Achieving controlled nuclear fusion on Earth could be a decisive step on the quest towards green energy production since it would bring a virtually renewable energy source without CO2 emissions. The Plasma Science and Fusion Technology group of the University of Seville is currently designing a magnetic fusion device, a spherical tokamak for controlled nuclear fusion research, called SMall Aspect Ratio Tokamak (SMART). This thesis will model the first phase of the initiation of a tokamak (tokamak start-up), the break-down phase, in which the fuel will transition from the gas state to the plasma state, making use of the Fiesta toolbox. The fundamental of tokamak physics and tokamak start- up will also be reviewed.

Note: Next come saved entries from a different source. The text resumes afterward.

Calculated properties

With hybrid DFT (HSE06), we obtain for RbCrI<sub>3</sub> in C2/c a calculated smallest valence-to-conduction band separation at the same k-point of 2.35 eV. With r2SCAN, of the electrons alone, we obtain for Tl<sub>2</sub>PdCl<sub>4</sub> in P4/mmm a RI of 1.913.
| formula | space group | system | method | remark | result |
|---|---|---|---|---|---|
| orthorhombic BaZn2O3 | Immm, No. 71 | (011) facet, another cut | r2SCAN meta-GGA | may be polar | E_surf 2.03 J/m² |
| triclinic Li24FeNb7O28 | P1, No. 1 | - | r2SCAN meta-GGA | - | E_form -2.40 eV/atom |
| TiAs2O7 | C2/c | - | HSE06 hybrid DFT | - | theoretical direct gap Eg^dir 4.85 eV; density 4.06 g/cm³; E_hull (compound itself excluded from the hull) 16 meV/atom |
| MgTi5Ga3 | P63/mcm | - | r2SCAN meta-GGA | the magnetic order is undecided | net spin moment 0.00 μB/atom |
Calculated properties

When an isolated sheet of ordered InTe$_{0.25}$S$_{0.75}$ (in-plane strain: +2%, biaxial) is calculated with HSEsol (remark: doubtful), the electron affinity is 3.73 eV.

crystal	symmetry	case	theory	remark	result	experiment
W2Pt	I4/mcm	-	N12	-	enthalpy of formation 0.12 eV atom⁻¹	-
BiSb3Te6	R3m	-	optB88-vdW	doubtful: it includes the strain energy of another functional's geometry	enthalpy of formation -0.15 eV atom⁻¹	-
LaMn<sub>2</sub>Sb<sub>2</sub>	P-3m1	-	vdW-DF2	-	total magnetic moment per atom 0.00 μB/atom	-
LaMg6In2	P4/mmm	-	DFT-r2SCAN	-	DOS within ~0.2 eV of E<sub>F</sub> 0.360 states/eV per atom	-
Mg<sub>6</sub>ZrSn	Amm2	-	optB88-vdW	doubtful: it includes the strain energy of another functional's geometry	enthalpy of formation -0.05 eV atom⁻¹	-
Mg2Si	Fm-3m	-	PBEsol on HSE06 bands + spin-orbit coupling	-	mean mobility of electrons over crystal directions at room temperature 548.5 cm2/V·s; directionally averaged hole mobility at room temperature 165.3 cm2/V·s	electron mobility 405 cm²/(V s) (300 K, Hall mobility), hole mobility 70 cm²/(V s) (antifluorite, 298 K)
HfVSe<sub>2</sub>Te<sub>2</sub>	P2/m	-	r2SCAN+D3(BJ)+SOC	-	DOS within ~0.2 eV of E<sub>F</sub> 0.329 states/eV per atom; maximum local spin moment 1.718 Bohr magnetons; maximum on-site orbital magnetic moment (absolute value) 0.010 Bohr magnetons	-
Ba2TaSnO6	P4/mmm	+0.75% uniaxial strain along [110]	DFT-PBEsol	-	softest optical mode frequency at q = 0 (negative if unstable) -50.21 cm-1	-
ordered SnS<sub>1.5</sub>Te<sub>0.25</sub>Se<sub>0.25</sub>	P1	-	SevenNet-l3i5+D3(BJ) (machine-learned potential)	-	bulk modulus B 26 GPa	-
α-Bi<sub>2</sub>SeO<sub>5</sub>	-	+1.6% axial strain in the [001] direction	HSE06+D3(BJ)	-	calculated E<sub>gap</sub> 4.08 eV	-
In3GaPAs3	R3m	-	DFT (LDA)	doubtful: it includes the strain energy of another functional's geometry	enthalpy of formation -0.21 eV atom⁻¹	-
Cd3ZnSe2Te2	R3m	-	r2SCAN+SOC	-	enthalpy of formation -0.64 eV atom⁻¹	-
ordered Cd<sub>0.5</sub>Zn<sub>0.5</sub>S<sub>0.5</sub>Se<sub>0.5</sub>	P6<sub>3</sub>mc	-	GLLB-SC	-	calculated lowest direct bandgap 2.233 eV	Cd0.5Zn0.5S0.5Se0.5 (wurtzite, P63mc): band gap 2.45 eV (film, 300 K, optical transmission)
B<sub>2</sub>NP	Pmn2<sub>1</sub>	-1.5% axial strain in the [010] direction	AM05	-	calculated E<sub>gap</sub> 0.46 eV	-
LiZrNO	P-6m2	-	rMS-RPBEl	-	atomic volume 12.4 Å3/atom	-
BaSr<sub>2</sub>CaPt	P4/mmm	-	MACE-MPA-0 (machine-learned potential)	-	softest optical mode frequency at q = 0 (negative if unstable) 32.53 cm-1	-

The current waveforms of the SMART coilset have been optimized to achieve the desired plasma equilibrium and allow the break-down of the pre-fill gas by reducing the stray poloidal magnetic field and maximizing the loop voltage induced by the inductor solenoid. Several criteria have also been applied to test the feasibility of the break- down phase, such as the Paschen’s break-down curve, the estimation of the avalanche time, and the calculation of the connection length. The electric potential gained by the electrons as they follow the magnetic field lines has been computed to estimate where the gas will break-down. Break-down of the gas without the use of any auxiliary heating method has been achieved, lasting few milliseconds for gas pressures about 10−4Torr.